Well, not literally, but Michael Reynolds has managed to take the Earthship concept and it's stories to the masses, and with the help of a little Facebook and a bit of web blasting, people are thinking this way more and more. If you don't know, here is the Story you've been missing:
Separating aluminum, paper and plastic trash for recycling is the kind of green most people are familiar with.In the Greater World Earthship Community, everything from the rooftop rainwater catching system to the indoor vegetable garden to the passive solar architecture is of the extreme shade of eco-consciousness.
Located about 15 miles from Taos, N.M., the nation's first subdivision of Earthships - homes made of dirt-rammed tires, discarded glass bottles and thick adobe - rises out of the desert like a mirage.
But this is no fleeting illusion. Earthship Biotecture, which is the company behind the Earthship, is steadily marching toward its goal of changing the world with radical yet efficient designs that enable people to not only build houses out of what many consider garbage, but also live off the electrical grid - all in an oasis of comfort.
Harmony in housing
"It's everything people want, as far as amenities, without the constant bills. It's freeing. It's like the true American dream," says Griffin Davis.
For the past year, Davis has been studying building techniques as an intern at Earthship Biotecture, which is part of the Greater World Earthship Community, a subdivision founded in 1994 by New Mexico-resident Michael Reynolds. He's considered the guru of taking the Earthship model beyond the norm of using recycled and natural materials in construction to complete lifestyle sustainability.
"I've been fascinated with the idea," said Rob Lamborn, a Fort Carson soldier who recently stopped by Earthship Biotecture's visitors' center near Taos. "It's a miraculous concept: Out of waste materials you can easily provide your own shelter, power, water and food supply.
"It's also visually stunning, being in harmony with the natural environment in a self-sustaining building with no grid infrastructure."
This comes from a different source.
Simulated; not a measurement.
{"formula": "EuSbO4", "space_group": "P2_1/c", "property": "orbital make-up of the electronic states", "method": {"name": "r²SCAN, with Löwdin's projections of the states", "program": "our DFT code", "known_error": "In our tests on 61 crystals, our DFT code and VASP agreed within 0.05 eV on a centre and 1 point on a share nine times in ten, but another choice of orbitals often changes a share by 10 to 60% of itself, and typically moves a centre by 0.1 eV, or by 0.3 for an early metal's d and 0.7 for a metal's p."}, "notes": ["Our DFT code projects the states on free atoms' orbitals, made orthogonal by Löwdin's method, and our own script averages over energy, so counts and shares are approximate.", "A shell's centre is the mean energy of the middle 80% of its filled states, over all its element's atoms, and its marks are the means around their 10% and 90% points. Its count includes its share of the bonds, so a formally empty shell has one too.", "What a shell has below the lowest energy that is counted, as in the 2s bands of N, O and F, is left out, so its count can be short.", "Energies are from the valence-band top, and states are counted down to −12 eV, or −17 for Sb 5s. A shell may have gaps between its marks, so its centre is a mean and needn't be a level. Weight in a distant band can pull a mark far out, and the centre too.", "The shares of the highest filled and the lowest empty state are means over any states that are degenerate with them. Those within 0.3 eV can differ, since a flatter band nearby can outweigh that state.", "The rest of the states lies in shells that aren't named, such as most elements' outer s, or in no orbital, as between the atoms. Most metals' empty p shells aren't projected on, so their neighbours' counts and shares take in part of that weight.", "The d shell of Eu is wide enough to take in part of the neighbours' states, so its weight in the filled states can be too high.", "These states are calculated without spin–orbit coupling, which would split Eu 4f and Sb 5p.", "The remaining notes are on the crystal's structure and ground state.", "r²SCAN puts Eu's filled 4f levels too high, which narrows the gap of a compound of divalent Eu or closes it, and its volume can be 5% too small. It also binds trivalent Eu too weakly, by about 0.6 eV for each Eu atom beyond its usual error, in our test against measurement.", "Beside the open 4f shell of trivalent Ce, Eu or Yb, the gap in r²SCAN usually opens at the 4f levels, and was 4 to 8 times too narrow in our tests on five oxides.", "r²SCAN can choose the wrong magnetic order, or give one to a crystal that really has none."], "caution": "The crystal's structure or ground state is in some doubt; see the notes after the results.", "structure": {"cell": {"a": 7.652, "b": 5.416, "c": 7.578, "beta": 99.72}, "sites": [["Eu", "4e", 0.1444, 0.228, 0.3958], ["Sb", "4e", 0.3371, 0.7316, 0.1959], ["O", "4e", 0.12, 0.519, 0.1708], ["O", "4e", 0.1683, 0.5006, 0.6274], ["O", "4e", 0.331, 0.6334, 0.9418], ["O", "4e", 0.4393, 0.0878, 0.8036]], "relaxed_in": "r²SCAN", "starting_structure": "a calculated one from the Materials Project"}, "values": {"filled_shells": {"Eu 5d": {"electrons_per_atom": 1.1, "centre_eV": -3.0, "lower_mark_eV": -5.2, "upper_mark_eV": -1.5}, "Eu 4f": {"electrons_per_atom": 6.2, "centre_eV": -0.94, "lower_mark_eV": -1.8, "upper_mark_eV": -0.3}, "Sb 5s": {"electrons_per_atom": 0.7, "centre_eV": -8.42, "lower_mark_eV": -10.1, "upper_mark_eV": -5.1}, "Sb 5p": {"electrons_per_atom": 1.1, "centre_eV": -5.04, "lower_mark_eV": -7.1, "upper_mark_eV": -3.2}, "O 2p": {"electrons_per_atom": 5.0, "centre_eV": -2.63, "lower_mark_eV": -5.7, "upper_mark_eV": -1.1}}, "shares_within_0.3_eV_of_the_valence_band_top_percent": {"Eu 4f": 68, "O 2p": 29, "Eu 5d": 1, "the rest": 2}, "shares_within_0.3_eV_of_the_conduction_band_bottom_percent": {"Eu 4f": 84, "O 2p": 13, "Eu 5d": 1, "the rest": 2}, "shares_of_the_highest_filled_state_percent": {"Eu 4f": 60, "O 2p": 38, "the rest": 2}, "shares_of_the_lowest_empty_state_percent": {"Eu 4f": 92, "O 2p": 5, "the rest": 2}, "other_spins_edge_below_the_valence_band_top_eV": 0.77, "other_spins_edge_above_the_conduction_band_bottom_eV": 1.99, "top_and_bottom_have_opposite_spins": false}, "ground_state": {"method": "r²SCAN", "program": "our DFT code", "energy_above_hull_meV_per_atom": 0, "magnetic_order": "ferromagnetic", "kind_of_order_is_decided_in_this_method": false}, "notes_on_the_results": {"notes": ["The remaining notes are on the crystal's structure and ground state.", "Its Eu has a moment of about 6 μB, which marks it as trivalent, or nearly so. The real trivalent ion has no moment in its ground state, since its orbital moment, which is left out here, cancels its spin. r²SCAN also puts its one empty majority-spin 4f level at or just above the Fermi level, which closes any real gap or makes it far too narrow.", "The magnetic order is undecided, since the lowest states are too close to rank with confidence."]}, "run_times": {"this_property": ["Our DFT code, r²SCAN single point with density of states (24 atoms, 96 k-points, 640-point k-mesh for the density of states, spin-polarised): 2.7 min on 16 vCPUs (AMD EPYC)."]}}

The visitors' center, which attracts as many as 100 people a day from around the nation, is a working model. The company also offers training for anyone interested in learning how to build an Earthship. And it supplies teams that do "humanitarian builds" of Earthships for people in struggling countries such as Haiti and Malawi, and others in need, including Hurricane Katrina victims.
"It's not the answer to all our problems, but I feel like it's a means to getting there," Davis said. "You can throw in words like 'sustainable' and 'green,' but what it really is, is logical. It just makes sense."